I loved going to middle school so much it was as if I would die if I missed a day. There were so many people I could relate to over there. They understood me a way that I thought no one else could. I thought with these types of people I was set.
Even though I adored the people I hang out with I knew that my education comes first. Being educated to the greatest was my main goal. So I applied to a selective public school. I knew it was right for me because it would give me so many opportunities, that I know would make my life easier in the future. At that moment I didn’t think about the people I would be surrounded by.
After getting accepted, I was just like an eager child, wondering who’s going to be there. Are they similar to me in a way? This attitude didn’t last long because then came the first day of school. I went into my first period and shocked. All I saw was pale or olive skin color. There were only three of us who had melanin in the class. ‘Why,’ I asked myself. Rumors would go around saying that black people don’t care about education or their future. They are only good on the “streets”. I was refused to believe that because I was a walking example of someone who cared.
Throughout the first day of school, I was moody and disappointed. I felt so out of place like I didn’t belong there. So for the next few weeks, I tried to relieve my ego by finding friends only in the same color, which I did end up meeting people to be friends with. Still, something didn’t feel right in me. I tried to find every logical reason as to why I feel weird.
I pushed myself to see what wrong because I wasn’t getting good vibes. After a while, I tried to think with my heart instead of with my brain. It was like my heart was verbally talking to me. This is what it told me.
“Emma, you’re being so ignorant. You force on one thing when there’s so much out there. You need to explore and see what’s out there because sometimes you might find what you’re looking for. Don’t ignore those around like trash.”

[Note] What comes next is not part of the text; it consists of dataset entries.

Mg4AgCu (I422), (100) surface, 13.0 Å film / DFT-HSE06 / DOS within ~0.2 eV of E$_F$: 0.387 states/eV per atom
Ir$_2$CoGe$_4$, (110)-oriented slab, around 10 Å in thickness, indices relative to the ordered structure's axes, outermost Ge exchanged for Al / DFT-HSE06 / DOS within ~0.2 eV of E$_F$: 0.378 states/eV per atom
ZrAuIn (P-62m), (10-10) surface, 18.7 Å film / HISS / DOS within ~0.2 eV of E$_F$: 0.412 states/eV per atom
RuPdZnGa (#216) / DFT-PBEsol / DOS within ~0.2 eV of E$_F$: 0.346 states/eV per atom / Fermi-surface average of v$_F$: 6.185 10⁵ m/s / G$_{VRH}$: 87.32 GPa / E$_{Hill}$: 228.5 GPa / elastic modulus C$_{11}$: 285.1 GPa / elastic modulus C$_{12}$: 155.3 GPa
Zr$_2$Ta$_3$Si$_4$(010) slab (#14), film thickness 13.6 Å / r2SCAN+SOC / DOS within ~0.2 eV of E$_F$: 0.429 states/eV per atom
L12 NbRh$_3$(311) slab, film thickness 7.0 Å / vdW-DF3-opt1 / DOS within ~0.2 eV of E$_F$: 1.079 states/eV per atom
Mg$_2$PdSn$_2$, (101)-oriented slab, around 9 Å in thickness, indices relative to the ordered structure's axes, outermost Mg exchanged for Cd / DFT-PBEsol / DOS within ~0.2 eV of E$_F$: 0.242 states/eV per atom
AgAuPdSn(110) slab (#216), film thickness 9.2 Å / HISS (remark: doubtful) / DOS within ~0.2 eV of E$_F$: 0.228 states/eV per atom
PdNi (#12) / DFT-PBEsol / DOS within ~0.2 eV of E$_F$: 1.532 states/eV per atom / Fermi-surface average of v$_F$: 2.353 10⁵ m/s / spin polarization around the Fermi energy: -77.10 % / largest on-site spin moment: 0.784 μ_B
CoTi$_2$Se$_4$ (#12) / DFT-PBEsol / DOS within ~0.2 eV of E$_F$: 0.602 states/eV per atom / spin polarization around the Fermi energy: -12.70 % / largest on-site spin moment: 0.349 μ_B
Hf3Cu (P4/mmm), (110) surface, 4.4 Å film / DFT-HSE06 / DOS within ~0.2 eV of E$_F$: 0.624 states/eV per atom
alpha-Co(0001) slab (#194), film thickness 17.9 Å / DFT-PBEsol / DOS within ~0.2 eV of E$_F$: 0.868 states/eV per atom / spin polarization around the Fermi energy: -63.69 % / largest on-site spin moment: 1.682 μ_B / E$_{MAE}$ (easy axis > 0): 0.021 meV/atom / magnetocrystalline anisotropy constant times film thickness, K·t (positive for an easy axis): 0.582 mJ/m² / m$_L$ (most magnetic element): 0.071 μ_B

So later I went back to school with a different energy. I tried to focus topay more attention to people out of my color range. What I immediately noticed was that these people were the best people I could meet. They were so friendly and kind. This made me realize that I was the one stopping myself from being happy. I was stopping myself from seeing the whole world. I was stopping myself from meeting people.
Weeks went to months. Months went to years. And for years I still meet an become friends with people from different color and culture. The reality is that it’s not the color of skin that separates us. It’s whether or not we decide if it’s going to divide us. The truth is the color of our skin doesn’t define who we are. It’s our personality that truly matters.